--- To do ---
The lines to retype are the one with "rock salt LiCl" and all that follow it to the end of the entries below; copy them exactly and nothing else.

--- Information given ---
Compound  Symmetry  Case  observed  Functional  Remark  Result
Hg2STe  P3m1  on the lattice of Cd2STe  -  PBE0  -  calculated band gap 0.00 eV
fcc Cu  -  -  -  MS2  -  density of states within about 0.2 eV of the Fermi level 0.291 states/eV per atom; mean Fermi velocity 11.06 10⁵ m/s
B2PSb  R3m  +1.5% uniaxial strain along [0001]  -  PBE+D3  -  calculated smallest direct gap 1.506 eV
wurtzite InN  P63mc  -  electron mobility 3200 cm²/(V s) (wurtzite), hole mobility 30 cm²/(V s) (wurtzite, 300 K)  PBEsol on HSE06 bands + spin-orbit coupling  -  electron mobility at 300 K (mean over directions) 4962 cm²/(V s); electron mobility at 300 K (in the basal plane) 5190 cm²/(V s); electron mobility at 300 K (along c) 4507 cm²/(V s); electron mobility at 300 K (in the strained plane, on average) 5190 cm²/(V s); electron mobility at 300 K (normal to the strained plane) 4507 cm²/(V s); hole mobility at 300 K (mean over directions) 51.09 cm²/(V s)
fluorite-type CuAl2  -  -  CuAl2 (I4/mcm): resistivity 6 μΩ cm  DFT (r2SCAN)  -  phonon-limited resistivity at 300 K 4.0 μΩ cm
rock salt LiCl  Fm-3m  at 7.5 GPa  LiCl (Fm-3m) at ambient pressure: bulk modulus 31.9 GPa (piston volume)  PET-OMAD-S (machine-learned potential)  -  bulk modulus 67 GPa
α-AlF3  -  -  volume 10.92 Å³/atom (diffraction)  PET-MAD-S 1.6+D3(BJ) (machine-learned potential)  -  volume 10.5 Å³/atom
ordered Sn0.125Si0.875  P-4m2  -  -  PW91  -  calculated smallest direct gap 0.361 eV
AlB2P2As  I-4m2  +1% uniaxial strain along [001]  -  WC  -  energy relative to the unstrained cell 0.917 meV/atom; uniaxial stress, positive in tension 2.112 GPa
ordered Mg0.5Zn0.5O  P-6m2  -2% biaxial strain in the (0001) plane  -  DFT (PBEsol)  without LO-TO splitting  top optical phonon 564 cm-1
Cr3Si-type Ta3Si  -  -  -  SCAN  -  density of states within about 0.2 eV of the Fermi level 1.015 states/eV per atom
chalcopyrite LiGaSe2  -  -  a = 5.863, c = 10.732 Å (single crystal, 296 K, single-crystal X-ray diffraction); LiGaSe2 (Pna21): density 4.24 g/cm³ (single crystal, calculated from X-ray cell)  DFT (PBEsol)  -  density 4.226 g/cm³; mean distance to the nearest neighbour 2.441 Å; lattice constant a 5.848 Å; lattice constant c 10.78 Å; mean distance from the Se site to its 4 nearest neighbours 2.469 Å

Computed values

ZrB$_{12}$ (zirconium dodecaboride) (Fm$\bar{3}$m, no. 225) / PBEsol / formation energy -0.2 eV per atom
ThRhAu (P4/nmm) / PBE / formation energy -0.8 eV per atom
Sn$_4$CoLa$_2$ (Amm2, no. 38) / r2SCAN+rVV10 / formation energy -0.6 eV per atom
CoAlSi (F-43m) / PBE / formation energy -0.4 eV per atom
BPO$_4$ (boron phosphate) (Pc, no. 7) / PBE0 / formation energy -2.4 eV per atom
BiCaBr$_2$ (R$\bar{3}$m, no. 166) / r2SCAN+rVV10 / formation energy -1.7 eV per atom
AuBaLiSbAs (P4/nmm, no. 129) / r2SCAN / formation energy -0.8 eV per atom
SrThN2 (R-3m) / r2SCAN+rVV10 / formation energy -1.6 eV per atom
Zn$_3$Pt$_4$PdMg$_2$ (Pmmm, no. 47) / r2SCAN / formation energy -0.7 eV per atom
KNi2Te3 (R-3m) / r2SCAN+rVV10 / formation energy -0.4 eV per atom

--- Answer to this problem ---
rock salt LiCl  Fm-3m  at 7.5 GPa  LiCl (Fm-3m) at ambient pressure: bulk modulus 31.9 GPa (piston volume)  PET-OMAD-S (machine-learned potential)  -  bulk modulus 67 GPa
α-AlF3  -  -  volume 10.92 Å³/atom (diffraction)  PET-MAD-S 1.6+D3(BJ) (machine-learned potential)  -  volume 10.5 Å³/atom
ordered Sn0.125Si0.875  P-4m2  -  -  PW91  -  calculated smallest direct gap 0.361 eV
AlB2P2As  I-4m2  +1% uniaxial strain along [001]  -  WC  -  energy relative to the unstrained cell 0.917 meV/atom; uniaxial stress, positive in tension 2.112 GPa
ordered Mg0.5Zn0.5O  P-6m2  -2% biaxial strain in the (0001) plane  -  DFT (PBEsol)  without LO-TO splitting  top optical phonon 564 cm-1
Cr3Si-type Ta3Si  -  -  -  SCAN  -  density of states within about 0.2 eV of the Fermi level 1.015 states/eV per atom
chalcopyrite LiGaSe2  -  -  a = 5.863, c = 10.732 Å (single crystal, 296 K, single-crystal X-ray diffraction); LiGaSe2 (Pna21): density 4.24 g/cm³ (single crystal, calculated from X-ray cell)  DFT (PBEsol)  -  density 4.226 g/cm³; mean distance to the nearest neighbour 2.441 Å; lattice constant a 5.848 Å; lattice constant c 10.78 Å; mean distance from the Se site to its 4 nearest neighbours 2.469 Å

Computed values

ZrB$_{12}$ (zirconium dodecaboride) (Fm$\bar{3}$m, no. 225) / PBEsol / formation energy -0.2 eV per atom
ThRhAu (P4/nmm) / PBE / formation energy -0.8 eV per atom
Sn$_4$CoLa$_2$ (Amm2, no. 38) / r2SCAN+rVV10 / formation energy -0.6 eV per atom
CoAlSi (F-43m) / PBE / formation energy -0.4 eV per atom
BPO$_4$ (boron phosphate) (Pc, no. 7) / PBE0 / formation energy -2.4 eV per atom
BiCaBr$_2$ (R$\bar{3}$m, no. 166) / r2SCAN+rVV10 / formation energy -1.7 eV per atom
AuBaLiSbAs (P4/nmm, no. 129) / r2SCAN / formation energy -0.8 eV per atom
SrThN2 (R-3m) / r2SCAN+rVV10 / formation energy -1.6 eV per atom
Zn$_3$Pt$_4$PdMg$_2$ (Pmmm, no. 47) / r2SCAN / formation energy -0.7 eV per atom
KNi2Te3 (R-3m) / r2SCAN+rVV10 / formation energy -0.4 eV per atom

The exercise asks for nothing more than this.